The triple lock, you will recall, raises the basic state pension each April by prices, earnings, or 2.5% whichever is the highest. Prices are now (since 2012) measured by the Consumer Prices Index (CPI) and earnings are measured using the average earnings figure published each month which this month reached 2.7%.
The CPI used is the one for September – which is published mid-October.
The average earnings figure uses the measure for the whole economy, seasonally adjusted, taken from May to July, and compared with the same three months a year earlier. It is the figure for total pay (which includes bonuses) and waits for the revised estimate which is published a month after the provisional figure. That final figure is officially the statistic KAC3 for May to July (revised). It is also published mid-October.
If the figure published four months from now is above 2.5% then it will be inserted in the triple lock calculations instead of the 2.5% floor. So the fact that statistic KAC3 February to April (provisional) is 2.7% is highly significant. Not least because if we look back at the revised figures over the last twelve months and project them forward in a straight line, then KAC3 revised for May to July is projected to be 3.5%. If that turns out to be the true figure it will be good news for pensioners and bad news for the Chancellor.
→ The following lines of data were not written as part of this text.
First-principles data

| compound | system | theory | remark | net spin on all the Co atoms [electrons] | net spin on all the Si atoms [electrons] |
|---|---|---|---|---|---|
| silicon | Co_Si, charge state -2, total spin 3/2, approximate point group Td (-43m) | DFT-HSE06 | sensitive to the k-mesh | 2.34 | 0.66 |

First-principles data

La₂Be₂O₅ (lanthanum beryllate) [Ima2] | HSE06 hybrid DFT | calculated least direct gap 4.88 eV
LaHBr₂ [P6₃/mmc] | HSE06+D3 | calculated least direct gap 4.85 eV | density 5.16 g/cm³ | energy above competing phases -42 meV/atom
CaSO4 [I41/amd] | HSE06 hybrid DFT | calculated least direct gap 7.99 eV | density 3.00 g/cm³ | energy above competing phases 22 meV/atom; vs measured: CaSO4 (orthorhombic, Cmcm): density 2.96 g/cm³ (298 K)
K₂SiP₂ [Ibam] | r2SCAN meta-GGA | calculated least direct gap 2.06 eV
Cs5GdSe4 [Pmmn] | DFT (PBE) | calculated least direct gap 1.83 eV
cinnabar HgTe [P3121] | HSE06 hybrid DFT | calculated least direct gap 1.27 eV; vs measured: HgTe (F-43m): band gap 0 eV (a semimetal, at an unstated temperature)
Mg₃PCl₃ [Pm3̄m] | r2SCAN meta-GGA | calculated least direct gap 2.97 eV
K₂NaAlH₅ [Pmm2] | HSE06 hybrid DFT | calculated least direct gap 0.82 eV
Na₂SnS₃ [P2₁] | r2SCAN meta-GGA | calculated least direct gap 1.94 eV
Na2TiO3 [C2/c] | HSE06 hybrid DFT | calculated least direct gap 4.01 eV
K₂NaInF₆ [Fm3̄m] | HSE06 hybrid DFT | calculated least direct gap 7.75 eV
Eu2I3Cl [Pmc21] | r2SCAN+rVV10 | calculated least direct gap 0.93 eV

DFT results

Formula & Space group & Case & Method & V/N [Å^3/atom] \\
\hline
CdSnCl6 & R-3 & - & HSE06 & 25.6 \\
PdPtS4 & Pca21 & - & r²SCAN & 17.1 \\
In2PbMo2O8 & R-3m & - & PBEsol & 16.8 \\
NiPtCo6 & P4/nmm & - & r²SCAN & 11.5 \\
Mn5CoNi & R3m & (0001) biaxial strain, ε = +1% & r²SCAN+rVV10 & 10.4 \\
InBi3STe5 & Cm & - & BEEF-vdW & 37.2 \\
Ni6AgCu & C2/m & - & SevenNet-0 (machine-learned potential) & 11.8 \\
InAl2As3 & Imm2 & ε_[001] = +1%, uniaxial & SevenNet-0 (machine-learned potential) & 25.5 \\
Formula & Symmetry & System & Functional & Remark & Surface energy [J m-2] & experiment \\
\hline
(10-10)-oriented HfGa$_2$CdO$_6$ surface & #164 & 11.9 Å film & LDA & doubtful: it includes the strain energy of another functional's geometry & 0.8 & - \\
tellurium (Te) & #221 & (311) facet, 10.5 Å film & HSE06 & doubtful: it includes the strain energy of another functional's geometry & 0.1 & - \\
BaAu & Pnma & (100) surface, 8.3 Å film & MACE-MPA-0 (machine-learned potential) & - & 0.4 & - \\
(010)-oriented GaAuTe$_3$ surface & #2 & 12.8 Å film & PBEsol & - & 0.2 & - \\
(110)-oriented W$_2$NbTa surface & #225 & 11.3 Å film & HISS & doubtful: it includes the strain energy of another functional's geometry & 3.3 & - \\
(101)-oriented ZrMgN$_2$ surface & #141 & 8.0 Å film & PET-OMAD-S (machine-learned potential) & - & 1.7 & - \\
α-CsReO4 & I41/amd & (001) surface, 14.7 Å film & LDA & - & 0.2 & - \\
(100)-oriented NiPd$_3$Fe$_2$ surface & #12 & 15.8 Å film & PET-OMat-S (machine-learned potential) & - & 1.8 & - \\
CaAl2Te4 & P4/nbm & (100) surface, 8.0 Å film & r2SCAN & - & 0.2 & - \\
(100)-oriented PdIrGe$_2$ surface & #31 & 10.9 Å film & optB88-vdW & doubtful: it includes the strain energy of another functional's geometry & 1.6 & - \\
Pd5Cu4 & I4/mmm & (110) surface, 17.0 Å film & PBEsol & - & 1.8 & - \\
palladium (Pd) & #166 & (0001) facet, 20.4 Å film & HSEsol & doubtful: it includes the strain energy of another functional's geometry & 1.5 & Pd (fcc, Fm-3m): mean surface energy = 2.1 J/m² \\
(100)-oriented Mo$_8$V surface & #139 & 9.3 Å film & AM05 & doubtful: it includes the strain energy of another functional's geometry & 3.7 & - \\
BaMnIrAs2 & I-4m2 & (100) surface, 3.9 Å film & HSE06 & not the ground state; doubtful: it includes the strain energy of another functional's geometry & 0.7 & - \\
tungsten diarsenide (WAs$_2$) & #36 & (110) facet, 12.6 Å film & r2SCAN & - & 1.8 & - \\
(100)-oriented Rh$_2$Mg$_2$Si surface & #127 & 6.1 Å film & r2SCAN & - & 1.9 & - \\
Pb4SnSeTe4 & I4mm & (110) surface, 12.7 Å film & vdW-DF3-opt1 & doubtful: it includes the strain energy of another functional's geometry & 0.3 & - \\
(101)-oriented FeV$_4$Ge$_3$ surface & #140 & 8.5 Å film & MACE-MPA-0 (machine-learned potential) & - & 1.7 & - \\
(110)-oriented Hf$_3$SiN surface & #63 & 9.6 Å film & PET-MAD-S 1.6 (machine-learned potential) & - & 2.4 & - \\
CoNiZn2 & Fm-3m & (110) surface, 4.0 Å film & PBEsol & - & 1.8 & - \\
(110)-oriented Al$_5$Ni$_4$Ta surface & #123 & 6.0 Å film & PBEsol & - & 2.0 & - \\
(100)-oriented FeYF$_6$ surface & #12 & 7.9 Å film & HISS & doubtful: it includes the strain energy of another functional's geometry & 1.1 & - \\
V2Pt3Pd & Cmmm & (100) surface, 7.7 Å film & BEEF-vdW & doubtful: it includes the strain energy of another functional's geometry & 2.1 & - \\
(100)-oriented RuV$_7$ surface & #139 & 8.4 Å film & PBEsol & - & 2.9 & - \\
Calculations on PbN3Br [P21/m] (on the lattice of PbN3Cl) with r²SCANh yield a calculated minimum direct energy gap of 3.867 eV and a median photon energy of the optical transitions of 6.317 eV.
Calculations on ScYCs2Se4 [P-3m1] with LDA yield a calculated minimum direct energy gap of 1.977 eV.
Calculations on Lu2S3 [R-3m] (-1% biaxial strain in the (0001) plane) with HSE06+D3 yield a calculated minimum direct energy gap of 3.567 eV, a hole effective mass (harmonic mean over directions) of 0.749 m0, a strain energy of 2.459 meV atom⁻¹ and a mean in-plane stress (negative in compression) of -1.303 GPa.
Calculations on C12H12S4 [P21/c] (P = 1 GPa) with r²SCANh yield a calculated minimum direct energy gap of 2.125 eV.
With r²SCAN+D3(BJ), we obtain for VNbO5 [P4/nmm] a calculated minimum direct energy gap of 1.669 eV.
With r²SCAN-L, we obtain for CSe2 (carbon diselenide) [P42/mnm] a calculated minimum direct energy gap of 2.558 eV.
With evGW0@PBEsol, we obtain for C2Br3N [P21/c] (at 1.5 GPa) a calculated minimum direct energy gap of 6.034 eV.
Calculations on downeyite (selenium dioxide) (P = 3 GPa) with rev-vdW-DF2 yield a calculated minimum direct energy gap of 3.516 eV.
With HISS, we obtain for Lu3SbO3 [C2/m] (on the lattice of Gd3SbO3) a calculated minimum direct energy gap of 1.220 eV.
With PBEsol, we obtain for WMg3N4 [C2/m] a calculated minimum direct energy gap of 2.451 eV.
With MVS, we obtain for AgK2Cs3Sb2 [R-3m] a calculated minimum direct energy gap of 2.177 eV.
Calculations on CaK2I4 [C2/m] with WC yield a calculated minimum direct energy gap of 3.524 eV.
Calculations on WYN3 [C2/c] with r²SCAN yield a calculated minimum direct energy gap of 2.869 eV.
Calculations on C7H6FN3O4S2 [P1] (+2.4% biaxial strain parallel to (001), zero out-of-plane strain) with HSE06+D3 yield a calculated minimum direct energy gap of 4.764 eV.
Calculations on Cd4GeSiO8 [P2/m] with HSE06 yield a calculated minimum direct energy gap of 2.432 eV and a hole effective mass (harmonic mean over directions) of 2.112 m0.
With HSE06, we obtain for MgSc2SnN4 [Pmm2] a calculated minimum direct energy gap of 1.797 eV.
Calculations on CuPN2 [I-42d] with vdW-DF-cx yield a calculated minimum direct energy gap of 2.167 eV.
Calculations on C7H6N4Te [P-1] with LDA yield a calculated minimum direct energy gap of 1.677 eV.
With r²SCAN, we obtain for Zn3Pb2MgTe6 [P3m1] (with the lattice vectors of MgHg2Zn3Te6) a calculated minimum direct energy gap of 0.933 eV.
With evGW@r²SCAN, we obtain for Cd6S2Se3Te [Cm] ((001) biaxial strain, ε = +1.6%) a calculated minimum direct energy gap of 1.347 eV.
With r²SCAN, we obtain for Rb2SiSb2 [Ibam] ((010) biaxial strain, ε = +1%) a calculated minimum direct energy gap of 1.035 eV.
With B1WC, we obtain for ZnHgBe2SeTe3 [Pmm2] a calculated minimum direct energy gap of 2.081 eV.
With HSE06, we obtain for Ag2GeTe3 [Cmc21] (-4.5% biaxial strain parallel to (100), zero out-of-plane strain) a calculated minimum direct energy gap of 0.933 eV, a strain energy of 41.06 meV atom⁻¹ and a mean in-plane stress (negative in compression) of -4.669 GPa.
Calculations on Ga5P3As2 [C2] (shear strain of +3.38% between the [010] and [001] directions) with HSE06 yield a calculated minimum direct energy gap of 1.981 eV, a strain energy of 5.095 meV atom⁻¹ and a shear stress of 2.262 GPa. In the lab, GaP0.6As0.4 (alloy, F-43m) shows a smallest direct gap of 2.16 eV (polycrystal, 1e+17 carriers per cm³, 300 K, electroreflectance).
With HSE06, we obtain for CdZrF6 [P-31c] (-1% biaxial strain in the (0001) plane) a calculated minimum direct energy gap of 8.129 eV.
With HSE06+D3, we obtain for Sn2Zr2S5Se3 [P3m1] (P = 8 GPa) a calculated minimum direct energy gap of 1.674 eV.
With HSE06, we obtain for Cs3TaO2S2 [Imm2] a calculated minimum direct energy gap of 4.096 eV.
With B3PW91, we obtain for C2H8ClN5O [P-1] (at 6 GPa) a calculated minimum direct energy gap of 6.027 eV.
With GLLB-SC, we obtain for wurtzite indium phosphide [P63mc] ((10-10) biaxial strain, ε = -2.4%) a calculated minimum direct energy gap of 1.602 eV. When InP (P63mc) is measured, the band gap is 1.42 eV (nanostructure, 300 K, photoluminescence).
Calculations on C18H14N2O2Se2 [P21/c] with HSE06+D3(BJ) yield a calculated minimum direct energy gap of 2.525 eV.
With TASK, we obtain for Ga3In5As8 [Pmm2] a calculated minimum direct energy gap of 0.715 eV.
Calculations on AgLaSrSe3 [C2/m] ((010) biaxial strain, ε = -0.75%) with HSE06 yield a calculated minimum direct energy gap of 1.781 eV, a strain energy of 0.911 meV atom⁻¹ and a mean in-plane stress (negative in compression) of -0.651 GPa.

Gd2CoIr5Pt4 intermetallic (Immm) was studied in GGA-PBEsol, where its GdIr3Pt2–GdCo3Pt2 mixing energy (P6/mmm endmembers as reference) equals -9.771 meV per atom, its Voigt-Reuss-Hill Poisson ratio ν_VRH equals 0.316, its longitudinal wave velocity of the polycrystalline aggregate equals 4.513 km s⁻¹, its polycrystalline shear wave velocity equals 2.342 km s⁻¹ and its Θ_D (elastic) equals 304.3 K.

DFT results

[r2SCAN meta-GGA] CaRh₂GaSi (I4mm, no. 107): reflectance (450 nm) = 47 %, reflectance (550 nm) = 50 %, reflectance (633 nm) = 52 %, reflectance (650 nm) = 52 %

DFT results

WTaC2 in R-3m by PBEsol -> electronic density of states near the Fermi level (within about 0.2 eV) 0.368 states/eV per atom, average Fermi velocity 7.685 10⁵ m/s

{"formula": "Si substituting for Ge at the NiGe(212)/Ge(001) interface", "case": "areal density 1.55 × 10¹⁴ cm⁻²", "xc": "r²SCAN", "remark": "the contact is strongly strained; an idealized interface; this method failed its lab check", "segregation energy from bulk Ge [eV]": -0.41, "E(solute at interface) − E(solute in bulk NiGe) [eV]": -0.07, "dopant energy difference (NiGe interior minus Ge interior) [eV]": -0.34}
{"formula": "Sn substituting for Si at the type-A NiSi2(111)/Si(111) interface", "case": "areal density 0.49 × 10¹⁴ cm⁻²", "xc": "r²SCAN", "remark": "an idealized interface; this method failed its lab check", "segregation energy from bulk Si [eV]": -0.06, "E(solute at interface) − E(solute in bulk NiSi2) [eV]": -0.68, "change in the conduction-band Schottky barrier with dopant segregation (doped − undoped) [eV]": -0.02}
{"formula": "S substituting for Si at the TiSi(001)/Si(111) interface", "case": "areal density 0.49 × 10¹⁴ cm⁻²", "xc": "r²SCAN", "remark": "the contact is strongly strained; an idealized interface; this method failed its lab check", "segregation energy from bulk Si [eV]": -2.59, "E(solute at interface) − E(solute in bulk TiSi) [eV]": -1.12}
{"formula": "As in place of Si at the interface of CoSi2(001) on Si(001), sevenfold", "case": "1.69×10¹⁴ per cm²", "xc": "HSE", "remark": "the contact is strongly strained; the reference site may not be converged; an idealized interface; the same calculation in r2SCAN failed its lab check", "segregation energy from bulk Si [eV]": -0.68, "E(solute at interface) − E(solute in bulk CoSi2) [eV]": -0.66, "dopant energy difference (CoSi2 interior minus Si interior) [eV]": -0.02}
{"formula": "Al in place of Si at the interface of SiO2 on Si(111), abrupt model", "case": "1.95×10¹⁴ per cm²", "xc": "HSE", "remark": "a nearly equal site gives another shift; this method puts another site lower; a lone dopant may differ; an idealized interface; this method failed its lab check", "segregation energy from bulk Si [eV]": -0.64}
{"formula": "Si(001)/NiSi(001) heterointerface with Te atoms occupying Si sites", "case": "areal density 1.12 × 10¹⁴ cm⁻²", "xc": "r²SCAN", "remark": "a nearly equal site gives another shift; the contact is strongly strained; the reference site may not be converged; an idealized interface; this method failed its lab check", "segregation energy from bulk Si [eV]": -2.27, "E(solute at interface) − E(solute in bulk NiSi) [eV]": -2.26, "dopant energy difference (NiSi interior minus Si interior) [eV]": -0.01}
{"formula": "copper interstitial at the interface between In0.5Al0.5As and the InP(001) substrate", "case": "areal density 0.72 × 10¹⁴ cm⁻²", "xc": "r²SCAN", "E(solute at interface) − E(solute in bulk InP) [eV]": 0.00, "E(solute at interface) − E(solute in bulk In0.5Al0.5As) [eV]": -0.01}
{"formula": "O_As at the Al0.25Ga0.75As/GaAs(001) interface", "case": "areal density 0.78 × 10¹⁴ cm⁻²", "xc": "r²SCAN", "E(solute at interface) − E(solute in bulk GaAs) [eV]": -0.51, "E(solute at interface) − E(solute in bulk Al0.25Ga0.75As) [eV]": -0.01}
{"formula": "Ge in place of Si at the interface of CoSi2(001) on Si(001), with half a plane of Co", "case": "0.84×10¹⁴ per cm²", "xc": "r²SCAN", "remark": "the contact is strongly strained; an idealized interface; this method failed its lab check", "segregation energy from bulk Si [eV]": -0.02, "E(solute at interface) − E(solute in bulk CoSi2) [eV]": -0.69}
{"formula": "Zn impurity on the Ga site at the Pt(311)/GaN(10-10) interface", "case": "areal density 2.02 × 10¹⁴ cm⁻²", "xc": "r²SCAN", "remark": "the reference site may not be converged; an idealized interface; this method failed its lab check on Si and Ge", "E(solute at interface) − E(solute in bulk GaN) [eV]": -1.22}
{"formula": "C54-TiSi2(311) contact on Si(111) with Sc_Ti at the interface", "case": "areal density 1.3 × 10¹⁴ cm⁻²", "xc": "HSE", "remark": "the contact is strongly strained; an idealized interface; the same calculation in r2SCAN failed its lab check", "segregation energy E_seg referenced to C54-TiSi2 bulk (negative = favors interface) [eV]": -0.63}
{"formula": "N substituting for Si at the MoSi2(110)/Si(111) interface", "case": "areal density 1.95 × 10¹⁴ cm⁻²", "xc": "r²SCAN", "remark": "another sort of site lies lower; the contact is strongly strained; an idealized interface; this method failed its lab check", "segregation energy from bulk Si [eV]": -1.59, "E(solute at interface) − E(solute in bulk MoSi2) [eV]": -3.32, "dopant energy difference (MoSi2 interior minus Si interior) [eV]": 1.73}
{"formula": "interstitial chlorine segregated at the TiN(001)/Si(001) interface", "case": "areal density 1.35 × 10¹⁴ cm⁻²", "xc": "r²SCAN", "remark": "the contact is strongly strained; a lone dopant may differ; an idealized interface; this method failed its lab check", "segregation energy from bulk Si [eV]": -3.40, "E(solute at interface) − E(solute in bulk TiN) [eV]": -10.39, "dopant energy difference (TiN interior minus Si interior) [eV]": 6.99}
{"formula": "C-for-Si substitution at the TiSi2(010)/Si(001) interface, TiSi2 in the C54 phase", "case": "areal density 0.67 × 10¹⁴ cm⁻²", "xc": "r²SCAN", "remark": "another sort of site lies lower; the contact is strongly strained; an idealized interface; this method failed its lab check", "segregation energy from bulk Si [eV]": -0.99, "segregation energy E_seg referenced to C54-TiSi2 bulk (negative = favors interface) [eV]": -2.81}
{"formula": "copper interstitial at the interface between Al0.25Ga0.75As and the GaAs(001) substrate", "case": "areal density 0.78 × 10¹⁴ cm⁻²", "xc": "r²SCAN", "E(solute at interface) − E(solute in bulk GaAs) [eV]": -0.08, "E(solute at interface) − E(solute in bulk Al0.25Ga0.75As) [eV]": 0.00}
{"formula": "C49-TiSi2(010)/Si0.5Ge0.5(001) contact with Ru replacing Ti at the interface", "case": "areal density 0.81 × 10¹⁴ cm⁻²", "xc": "r²SCAN", "remark": "an idealized interface; this method failed its lab check", "ΔE_seg from C49-TiSi2 [eV]": -1.79, "change in the conduction-band Schottky barrier with dopant segregation (doped − undoped) [eV]": 0.02}
{"formula": "Si(001)/TiN(001) heterointerface with Se atoms occupying Si sites", "case": "areal density 1.35 × 10¹⁴ cm⁻²", "xc": "r²SCAN", "remark": "a lone dopant may differ; an idealized interface; this method failed its lab check", "segregation energy from bulk Si [eV]": -2.98, "change in the conduction-band Schottky barrier with dopant segregation (doped − undoped) [eV]": 0.04}
{"formula": "Al in place of Si at the interface of NiSi2(111) on Si(111), type A", "case": "0.49×10¹⁴ per cm²", "xc": "r²SCAN", "remark": "an idealized interface; this method failed its lab check", "segregation energy from bulk Si [eV]": -1.55, "E(solute at interface) − E(solute in bulk NiSi2) [eV]": 0.40, "change in the conduction-band Schottky barrier with dopant segregation (doped − undoped) [eV]": 0.02}
{"formula": "aluminum contact on silicon, Al(001)/Si(001), with germanium replacing silicon at the interface", "case": "areal density 0.42 × 10¹⁴ cm⁻²", "xc": "r²SCAN", "remark": "the contact is strongly strained; an idealized interface; this method failed its lab check", "segregation energy from bulk Si [eV]": -0.19}
{"formula": "Al substituting for Ga at the Au(001)/GaAs(001) interface", "case": "areal density 1.56 × 10¹⁴ cm⁻²", "xc": "HSE", "remark": "an idealized interface; the same calculation in r2SCAN failed its lab check on Si and Ge", "E(solute at interface) − E(solute in bulk GaAs) [eV]": -0.12}
{"formula": "Sb substituting for Si at the type-A NiSi2(111)/Si(111) interface", "case": "areal density 0.49 × 10¹⁴ cm⁻²", "xc": "r²SCAN", "remark": "a nearly equal site gives another shift; an idealized interface; this method failed its lab check", "segregation energy from bulk Si [eV]": -0.36, "E(solute at interface) − E(solute in bulk NiSi2) [eV]": -1.30, "change in the conduction-band Schottky barrier with dopant segregation (doped − undoped) [eV]": -0.06}
{"formula": "interfacial Ge impurity occupying the Al, Ga or In site in the In0.5Al0.5P-on-In0.5Ga0.5P(001) heterostructure", "case": "areal density 1.55 × 10¹⁴ cm⁻²", "xc": "r²SCAN", "E(solute at interface) − E(solute in bulk In0.5Ga0.5P) [eV]": 0.01, "E(solute at interface) − E(solute in bulk In0.5Al0.5P) [eV]": -0.01, "energy of partitioning from In0.5Ga0.5P into In0.5Al0.5P [eV]": 0.02}
{"formula": "Y dopant on the interfacial Pt site of the PtSi(110)/Si(111) contact", "case": "areal density 0.65 × 10¹⁴ cm⁻²", "xc": "r²SCAN", "remark": "another sort of site lies lower; an idealized interface; this method failed its lab check", "E(solute at interface) − E(solute in bulk PtSi) [eV]": -1.93, "change in the conduction-band Schottky barrier with dopant segregation (doped − undoped) [eV]": -0.03}
{"formula": "Se_As at the AlAs/GaAs(001) interface", "case": "areal density 0.78 × 10¹⁴ cm⁻²", "xc": "r²SCAN", "E(solute at interface) − E(solute in bulk GaAs) [eV]": -0.07, "E(solute at interface) − E(solute in bulk AlAs) [eV]": 0.04}
{"formula": "Sc dopant on the interfacial Ni site of the NiSi(010)/Si(001) contact", "case": "areal density 1.69 × 10¹⁴ cm⁻²", "xc": "HSE", "remark": "another sort of site lies lower; a lone dopant may differ; an idealized interface; the same calculation in r2SCAN failed its lab check", "E(solute at interface) − E(solute in bulk NiSi) [eV]": -1.76, "change in the conduction-band Schottky barrier with dopant segregation (doped − undoped) [eV]": -0.19}
{"formula": "Be in place of Al or Ga at the interface of Al0.5Ga0.5As on GaAs(001)", "case": "1.56×10¹⁴ per cm²", "xc": "HSE", "E(solute at interface) − E(solute in bulk GaAs) [eV]": 0.03, "E(solute at interface) − E(solute in bulk Al0.5Ga0.5As) [eV]": -0.15, "energy of partitioning from GaAs into Al0.5Ga0.5As [eV]": 0.18}
{"formula": "interstitial H at the Si0.5Ge0.5/Si(111) interface", "case": "areal density 0.65 × 10¹⁴ cm⁻²", "xc": "r²SCAN", "remark": "the alloy is an ordered stand-in", "segregation energy from bulk Si [eV]": 0.00, "E(solute at interface) − E(solute in bulk Si0.5Ge0.5) [eV]": -0.01}
{"formula": "substitutional Ge at the SiO2/Si(001) interface, Si site, dimer model", "case": "areal density 1.69 × 10¹⁴ cm⁻²", "xc": "HSE", "remark": "an idealized interface; this method failed its lab check", "segregation energy from bulk Si [eV]": -0.06, "dopant-induced potential step at the SiO2/Si interface (positive when SiO2 bands rise relative to Si) [eV]": -0.04}
{"formula": "N-for-Si substitution at the TiSi2(111)/Si(001) interface, TiSi2 in the C54 phase", "case": "areal density 1.12 × 10¹⁴ cm⁻²", "xc": "HSE", "remark": "another sort of site lies lower; the reference site may not be converged; an idealized interface; the same calculation in r2SCAN failed its lab check", "segregation energy E_seg referenced to C54-TiSi2 bulk (negative = favors interface) [eV]": -3.27}
{"formula": "Si(001)/CoSi(001) heterointerface with In atoms occupying Si sites", "case": "areal density 0.67 × 10¹⁴ cm⁻²", "xc": "r²SCAN", "remark": "the contact is strongly strained; the reference site may not be converged; an idealized interface; this method failed its lab check", "segregation energy from bulk Si [eV]": -1.56, "E(solute at interface) − E(solute in bulk CoSi) [eV]": -3.12}
{"formula": "Sc in place of Al or Ga at the interface of Al0.5Ga0.5As on GaAs(001)", "case": "0.78×10¹⁴ per cm²", "xc": "r²SCAN", "E(solute at interface) − E(solute in bulk GaAs) [eV]": -0.10, "E(solute at interface) − E(solute in bulk Al0.5Ga0.5As) [eV]": 0.04, "shift in band alignment of Al0.5Ga0.5As with respect to GaAs [eV]": 0.01}
{"formula": "N_As at the AlAs/GaAs(001) interface", "case": "areal density 1.56 × 10¹⁴ cm⁻²", "xc": "r²SCAN", "E(solute at interface) − E(solute in bulk GaAs) [eV]": -1.22, "E(solute at interface) − E(solute in bulk AlAs) [eV]": -0.03, "energy of partitioning from GaAs into AlAs [eV]": -1.19, "shift in band alignment of AlAs with respect to GaAs [eV]": 0.02}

DFT results

With r2SCAN+rVV10, we obtain for TiNb4Se8 (P63/mmc) a density of 6.53 g/cm³, an energy above competing phases of -19 meV/atom, a cohesive energy of 5.28 eV/atom and a states at Fermi level of 0.29 per eV per atom.
With DFT (r2SCAN), we obtain for GaGe3N5 (P63/m) a density of 5.49 g/cm³, an energy above competing phases of 81 meV/atom and a cohesive energy of 4.46 eV/atom.
With r2SCAN+U+rVV10, we obtain for PbMnZrO5 (R32) a density of 7.37 g/cm³ and an energy above competing phases of 55 meV/atom.
Calculations on In4WO5 (P21) with DFT (r2SCAN) yield a density of 7.44 g/cm³, an energy above competing phases of 45 meV/atom, a cohesive energy of 4.69 eV/atom and a states at Fermi level of 0.09 per eV per atom.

The Office for Budget responsibility had estimated that the rise in average pay for 2015/16 would be 2.3% and CPI would be 0.2%. That meant the triple lock to fix the state pension next April would use 2.5% leading to a basic pension of £118.85 a week. But if the earnings rise is 3.5% then that would be the figure used instead of 2.5%. If so the basic state pension would rise from its present £115.95 not to £118.85 but by another £1.15 a week to £120.00. The extra cost of that extra rise for 13 million pensioners will be around £700 million in 2016/17. And each year after that the costs will grow as that amount is itself uprated. Over the parliament it could add £4 billion to the cost of the state pension.
The extra cost does not stop there. It also affects the starting level of the single tier state pension due from April which would have to be £1.15 higher than the £154.10 which a 2.5% rise implies. And that figure of £155.25 would then set the benchmark for the future because the triple lock – under present plans – applies to all new pensions from April 2016 paid up to that single tier amount.
In my April blog Triple Lock to Continue I estimated that the extra cost of using the triple lock rather than CPI to uprate the state pension was at least £12 billion and could be up to £17 billion over the current parliament (see http://paullewismoney.blogspot.co.uk/2015/04/triple-lock-to-continue.html). If wage growth is higher than the official predictions – and this month’s data indicates it might be – then the extra cost of the triple lock will be even higher.